Author: Mickie B. Ashling
Publisher: Dreamspinner Press
Pages/Word Count: 320 Pages
At a Glance: The hope that endures through the pages is the absolute best reason to pick this story up and delve into the world Mickie B. Ashling has created.
Reviewed By: Janet
Blurb: Lil Lampert’s forty-fifth birthday turns the effervescent architect into a brooding mess, and his partner, Grier Dilorio, takes him to Italy to help him regain his zest for life. The timing is bad—almost-fifteen-year-old Luca has just started high school, and his mother and stepfather are also traveling. Luca is left in the care of Chicago Bear, Clark Stevens, and his partner, Dr. Jody Williams.
Growing up with two dads and two gay uncles has given Luca a unique perspective on gender roles, but not all the answers. He’s had a secret crush on his straight best friend, Chip, for years. Suddenly, Luca finds himself attracted to Chyna, Chip’s twin sister. Now he’s wondering if this means he’s bisexual.
Born with a sexual development disorder, Chyna should have been raised as a male, but due to an epic parenting fail, is being raised as female. Hiding the truth becomes more difficult when Chyna hits puberty, and crushing over Luca adds another element to Chyna’s struggle to fit in.
Is Luca’s moral compass strong enough to guide him successfully through this period of discovery or will he succumb to peer pressure and shatter Chyna’s dreams for happiness?
Review: Wow! This was an intense book to read. I had read all of the previous books in the series, and had concerns about a book with a teenaged MC, what with the backdrop this series is based on. I really shouldn’t have worried, though. There was no squick about Luca at all. The teenage angst was appropriate to his age, and more importantly, was felt to be realistic and protective at the same time.
Jody and Clark, and Greer and Lil, were both further explored. Their relationships grew, and the effects of time on those relationships were exposed and defined to allow Luca to grow up to be the teenager he is in the story. If it wasn’t for the solid carryover of these very adult relationships, I might define this as a YA novel. The issues discussed: gender identity, bullying, peer pressure and family responsibilities are classic YA topics and are handled in an impressive manner. But…this is not a YA book. We are carried into the story as adults, protecting the young, nurturing their growth and allowing them to blossom safely, with our compassion at the forefront of our awareness as we read.

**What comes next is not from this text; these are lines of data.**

Computed values

DFT-r2SCAN predicts that triclinic Sc7Mo12TcO48 [P1, #1] has an atomic volume of 18.0 Å3/atom.

r2SCAN+U predicts that triclinic Ca3LaCr2Ti2O12 [P1, #1] has a net spin moment of 0.00 μ_B/atom.

DFT-HSE06 gives hexagonal LiTaO2 [P6_3/mmc, #194] a computed minimum vertical gap between the valence and conduction bands of 2.72 eV.

r2SCAN+rVV10 gives BaWO4-II an elongation of the Wulff shape of 1.09, a flatness of the Wulff construction of 1.21, a percentage of total facet area from the dominant form in the equilibrium morphology of 24 %, a mean surface energy of the equilibrium morphology of 0.74 J m-2, a 5 nm particle formation energy of -2.800 eV/atom and a sphericity of the Wulff shape of 0.912.

r2SCAN+U gives a (10-11)-oriented surface of rhombohedral CaTiMo(AsO4)3 [R3c, #161] a specific surface energy of 0.69 J m-2.

DFT-PBEsol gives trigonal Ti6CO2 [P-31m, #162] a shear modulus G of 84 GPa and an E-modulus of 220 GPa.

r2SCAN+rVV10 predicts that inverse spinel Zn2SnO4 [Imma, #74] has a calculated density of 6.48 g/cm3, an energy relative to the most stable decomposition products of 14 meV atom⁻¹ and a cohesion energy of 4.38 eV/atom. Measurements on Zn2SnO4 (spinel, Fd-3m) find a density of 6.393 g/cm³ (X-ray density).

r2SCAN+rVV10 gives a (0 0 1)-oriented surface of monoclinic Nb2PtTe6 [C2/m, #12] a specific surface energy of 0.26 J m-2.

I have so much respect for this author for freely visiting topics that most would be wary of. I am a curious reader, and I love learning new things about people and places, and at no time when reading one of her books do I ever not learn something. Kinks and fetishes are a delight to learn about in the privacy of my own home, but the difficult topics she covers, like bullying and self-identity, are also explored, and these are emotionally felt by the reader as we are so immersed in her books that the events almost seem to happen to us. I would not say that Chyna Doll is an easy book to read, but it is now one of my favorites. The ability to force her readers to see things from multiple sides, and learn about new things in a balanced way, is a pretty awesome talent. It speaks to amazing research and world building, as well as character development which invests us in her work. We want the resolutions to work, and the characters to be happy, but we also want hope for the future, and she always delivers.
I would love to have parts of this book be compulsory for high school English classes, or maybe social studies, if that is still in the high school curriculum, but either way this is a book that should be read; for knowledge and awareness and personal growth. It is not a casual story to be enjoyed on a whim, but is an engrossing tale that will sustain you in ways I can’t describe. It manages to draw on so many emotions; it’s sexy, it has some great dialogue that’s funny and full of wit, it has moments that are disgusting for the portrayal of bullying at their worst and made me angry at parental powers that had been abused. And yet, the story still ended with hope. There are so many reasons to read this book, but I think the hope that endures through the pages is the absolute best reason to pick this story up and delve into the world Mickie B. Ashling has created.
Do yourself a favor and check out the first three books first, though: Horizons, Taste, and Daddio, to see the series journey so far and then tease your senses even more with Chyna Doll.